Upload a JSON file containing LaTeX/MathJax formatted question, options, and solution.

Expected JSON Format:

{
  "question": "The mass of carbon present in 0.5 mole of $\\mathrm{K}_4[\\mathrm{Fe(CN)}_6]$ is:",
  "options": [
    {
      "id": 1,
      "text": "1.8 g"
    },
    {
      "id": 2,
      "text": "18 g"
    },
    {
      "id": 3,
      "text": "3.6 g"
    },
    {
      "id": 4,
      "text": "36 g"

Task item. Which four values does the excerpt on the expected JSON format give as "text" under "options"?

Input data.
52
Lattice="-5.6902 -3.2853 6.8337 0 6.5705 6.8337 -5.6902 3.2853 -6.8337" pbc="T T T"
Sn -5.632 3.308 -4.394
O -5.587 1.621 -1.376
O -7.059 4.207 -1.389
O -8.57 1.585 -1.164
O -4.288 4.078 -1.137
O -2.85 1.635 -0.924
O -5.656 6.535 -0.917
Mo -6.947 2.553 -0.395
Mo -4.426 2.484 0.04
Mo -5.748 4.747 0.048
O -8.536 3.35 0.89
O -4.294 0.781 1.085
O -1.403 0.811 1.124
O -2.884 3.23 1.115
O -7.097 5.737 1.097
O -4.298 5.72 1.104
O -5.663 8.222 1.129
O -9.634 0.979 1.218
O -5.981 3.068 1.358
Mo -7.831 1.853 1.967
Sn -5.854 -0.027 2.173
Sn -2.832 4.915 2.401
Sn -8.572 4.999 2.414
Sn -2.919 1.758 4.208
Sn -5.601 6.431 4.223
Sn -8.571 1.63 4.56
O -4.331 0.816 5.538
O -5.749 -1.679 5.631
O -2.815 3.302 5.644
O -1.416 5.727 5.649
O -7.117 0.78 5.678
O -8.542 3.328 5.664
O -9.98 5.735 5.68
O -4.228 5.726 5.662
O -7.045 5.754 5.687
O -5.68 3.278 5.881
Mo -4.458 -0.723 6.715
Mo -8.52 6.377 6.765
Mo -6.978 -0.764 6.898
Mo -5.683 1.466 6.857
Mo -9.808 4.178 6.93
Mo -7.25 4.17 6.892
Mo -4.079 4.176 6.859
Mo -1.546 4.196 6.885
Mo -2.809 6.369 6.88
O -4.273 2.449 7.896
O -7.101 2.451 7.912
O -5.658 4.84 7.971
O -5.616 -0.022 8.247
O -2.822 4.9 8.302
O -8.517 4.966 8.297
Sn -5.711 3.245 11.111

Mo in place of one O atom (Mo13O31Sn8, charge +1, atomic moments summing to 0.9 μB), loosely relaxed in r2SCAN+rVV10:
52
Lattice="-5.6902 -3.2853 6.8337 0 6.5705 6.8337 -5.6902 3.2853 -6.8337" pbc="T T T"
Sn -5.724 3.289 -4.443
O -5.614 1.603 -1.302
O -8.54 1.641 -1.189
O -4.294 4.087 -1.195
O -7.093 4.157 -1.246
O -2.825 1.625 -0.998
O -5.642 6.543 -0.937
Mo -6.939 2.482 -0.174
Mo -4.41 2.519 0.004
Mo -5.696 4.728 0.05
O -1.395 0.828 1.031
O -2.833 3.259 1.048
O -4.211 0.803 1.059
O -9.886 0.86 1.081
O -8.524 3.22 1.072
O -7.092 5.74 1.09
O -4.249 5.742 1.09
O -5.669 8.206 1.105
O -5.759 3.176 1.417
Mo -8.043 1.376 1.827
Sn -5.663 -0.011 2.292
Sn -2.803 4.905 2.366
Sn -8.549 4.966 2.387
Sn -2.809 1.687 4.246
Sn -5.582 6.51 4.209
Sn -8.599 1.688 4.455
O -5.712 -1.632 5.549
O -4.283 0.839 5.547
O -7.035 5.711 5.541
O -7.11 0.822 5.597
O -8.525 3.326 5.645
O -2.803 3.3 5.607
O -9.996 5.717 5.612
O -4.208 5.718 5.6
O -1.407 5.715 5.607
O -5.664 3.275 5.831
Mo -4.451 -0.711 6.704
Mo -8.459 6.419 6.67
Mo -6.965 -0.739 6.816
Mo -5.684 1.481 6.818
Mo -7.222 4.209 6.844
Mo -4.076 4.18 6.828
Mo -2.809 6.375 6.828
Mo -9.786 4.213 6.891
Mo -1.536 4.181 6.854
O -4.254 2.445 7.863
O -7.077 2.469 7.885
O -5.639 4.892 7.903
O -5.647 -0.019 8.207
O -2.815 4.916 8.268
O -8.467 5.045 8.255
Sn -5.696 3.237 11.082

Mo in place of one O atom (Mo13O31Sn8, charge +5, atomic moments summing to 0.9 μB), loosely relaxed in r2SCAN+rVV10:
52
Lattice="-5.6902 -3.2853 6.8337 0 6.5705 6.8337 -5.6902 3.2853 -6.8337" pbc="T T T"
Sn -5.86 3.173 -4.337
O -5.63 1.599 -1.241
O -4.295 4.078 -1.185
O -7.1 4.168 -1.246
O -8.491 1.629 -1.014
O -2.835 1.647 -0.965
O -5.657 6.558 -0.974
Mo -6.885 2.579 -0.183
Mo -4.367 2.507 0.025
Mo -5.73 4.815 0.054
O -2.839 3.257 1.044
O -4.264 5.74 1.04
O -4.25 0.821 1.112
O -1.41 0.81 1.079
O -8.511 3.22 1.138
O -7.091 5.743 1.081
O -5.675 8.188 1.081
O -9.859 0.861 1.167
O -5.693 3.274 1.386
Mo -8.227 1.502 1.904
Sn -5.88 0.095 2.063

Response to this task. 1.8 g, 18 g, 3.6 g, 36 g